The Zodiac ride was great, as they all are, but this was the first one for me where I was really ready to get off by the time we arrived back at the ship, and it was nothing to do with my bollocking from the Woodster. I had not really anticipated how cold it was going to be whilst we weren’t moving around, and had underlayered significantly on my extremities. My arms, legs and core were all fine, as was my head, but my hands had gotten wet pretty early on and were getting colder and colder, and my feet were so cold by the time we arrived back that it actually hurt to walk. I was pretty scared I was going to slip on the gangway, in fact, because I couldn’t really grip the handrail properly and my feet felt like I had pins and needles, only the feeling wasn’t going away. Fortunately the ship is toasty warm, and once I got inside, I soon started to warm up, especially after I dashed off to wash my hands in warm water, Jacqui shouting a warning about chilblains after me that went pretty much unheeded the whole trip. Wow, I said the word “warm” a lot in that sentence, and yet I can’t see a better way of writing it right now. Plus I’m getting that thing where you look at a word so long it doesn’t really make sense anymore. Warm. Warm. WARM.

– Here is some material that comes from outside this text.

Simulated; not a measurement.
{"formula": "Sc4ZrN4", "space_group": "I4/m", "property": "relaxed structure and formation energy", "method": {"name": "r²SCAN", "program": "dft", "known_error": "On compounds other than oxides and halides in our tests, it missed measured formation enthalpies by 0.06 eV per atom and volumes by 1.6% on average. Its competing phases and elements may have used any of our builds. Put on one zero, their energies agreed within 0.13 meV per atom in nine of ten, but about one magnetic run in fifty ended in another state."}, "notes": ["A learned potential took the relaxation's first steps, and DFT finished it. No distortion of lower symmetry was looked for, except any that an order of spins or orbitals brings, so the crystal may be unstable against one.", "The hull is built from a list of measured and predicted phases of these elements, in the same method. Most of those were relaxed by a learned potential and then loosely by DFT, which in a few left the potential's cell as it was.", "In our tests the cohesive energies of 22 transition metals missed by 0.4 eV per atom on average, and a compound carries its elements' errors in proportion.", "The states at the Fermi level are averaged over about 0.1 eV.", "The formation energy is relative to hcp Sc (ferromagnetic in r²SCAN, unlike the real metal; the moments lower that metal by about 40 meV per Sc atom), ω-Zr (lower in r²SCAN than its usual form) and N₂ molecules.", "Our list of phases has no other structure of this formula, so none was compared."], "structure": {"cell": {"a": 7.193, "c": 4.499}, "sites": [["Sc", "8h", 0.1865, 0.3908, 0], ["Zr", "2a", 0, 0, 0], ["N", "8h", 0.0983, 0.7033, 0]], "relaxed_in": "r²SCAN", "before_relaxation": {"source": "a calculated one from the Alexandria database", "space_group": "I4/m", "cell": {"a": 7.221, "c": 4.524}, "sites": [["Sc", "8h", 0.1867, 0.391, 0], ["Zr", "2a", 0, 0, 0], ["N", "8h", 0.0986, 0.7027, 0]]}}, "values": {"formation_energy_eV_per_atom": -1.894, "energy_above_hull_meV_per_atom": 52, "cohesive_energy_eV_per_atom": 6.44, "band_gap_eV": 0.0, "states_at_fermi_level_per_eV_per_atom": 0.27, "unenhanced_sommerfeld_coefficient_mJ_per_K2_per_mol_of_atoms": 0.63, "density_g_per_cm3": 4.67, "volume_Å3_per_atom": 12.93, "magnetic_order": "none", "dimensions_of_bonding": 3, "is_polar": false, "nearest_neighbours_Å": {"Sc–N": 2.16, "Zr–N": 2.25}, "neighbours": {"Sc": "5 N (1 at 2.16, 3 at 2.25 and 1 at 2.34 Å), 9 Sc at 3.11 to 3.38 Å and 3 Zr (1 at 3.11 and 2 at 3.28 Å)", "Zr": "4 N at 2.25 Å and 12 Sc (4 at 3.11 and 8 at 3.28 Å)", "N": "5 Sc (1 at 2.16, 3 at 2.25 and 1 at 2.34 Å) and 1 Zr at 2.25 Å"}, "lowest_mixture_of_other_formulas": [{"formula": "Sc5ZrN6", "space_group": "C2/m", "share_of_atoms": 0.53, "formation_energy_eV_per_atom": -2.178, "structure_is_from": "Alexandria"}, {"formula": "Sc6N5", "space_group": "C2/m", "share_of_atoms": 0.394, "formation_energy_eV_per_atom": -2.002, "structure_is_from": "Alexandria"}, {"formula": "ScZr8", "space_group": "P6/mmm", "share_of_atoms": 0.075, "formation_energy_eV_per_atom": -0.02, "structure_is_by_analogy": true}], "energy_above_that_mixture_meV_per_atom": 52}, "notes_on_the_results": {"notes": ["Through its 5 N, Sc shares edges with 7 Sc and 1 Zr, and corners with 6 Sc (Sc–N–Sc 95 to 178°) and 3 Zr. Through its 4 N, Zr shares edges with 4 Sc, and corners with 12 Sc.", "No lower state came from starting with parallel spins.", "Its electrons could fill whole bands, but these overlap the next by at least 1.90 eV."]}, "run_times": {"relaxation_and_ground_state": ["The learned potential PET-MAD, first guess at the structure, which DFT may not use (9 atoms): 12 s on 4 vCPUs (AMD EPYC).", "r²SCAN single point, 5 runs (9 atoms): from 7 s (320 k-points, light settings) to 17 s (320 k-points, spin-polarised, light settings) on 4 vCPUs (AMD EPYC), summing to 66 s.", "r²SCAN relaxation (9 atoms, 320 k-points, 6 steps): 7 s on 16 vCPUs (AMD EPYC).", "r²SCAN single point with band energies (9 atoms, 384 k-points, bands at 282 k-points): 8 s on 16 vCPUs (AMD EPYC).", "Together these used 9.2 vCPU-minutes."]}}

(Heh, Lisa is so pissing her sides right now, for reasons that no-one else will understand but which I shan’t repeat here because it’s not the best story and quite frankly I don’t come off that well in it.)
Anyway, after getting changed, I headed up to the bar, as is my wont, only to meet Flipper on the stairs and tell him very solemnly that I did not think I would be ordering an alcoholic drink when I got up there, even though it was happy hour. I required a warm beverage, so it was looking like the coffee route. And then I walked through the door and discovered that such resolutions were all for naught, because Hannah, in her wonderful evilness, had devised a hot toddy for that day’s happy hour cocktail. And, because we’d done three excursions, and the first had been at cock o’clock, she had even given it a pun-tastic name: Long Day Tod-day. I LOVE HER. I think she thought I was taking the piss because I was laughing my head off at the name, but what can I say, really bad jokes crease me up. What’s red and not there? No tomatoes! See, quality humour.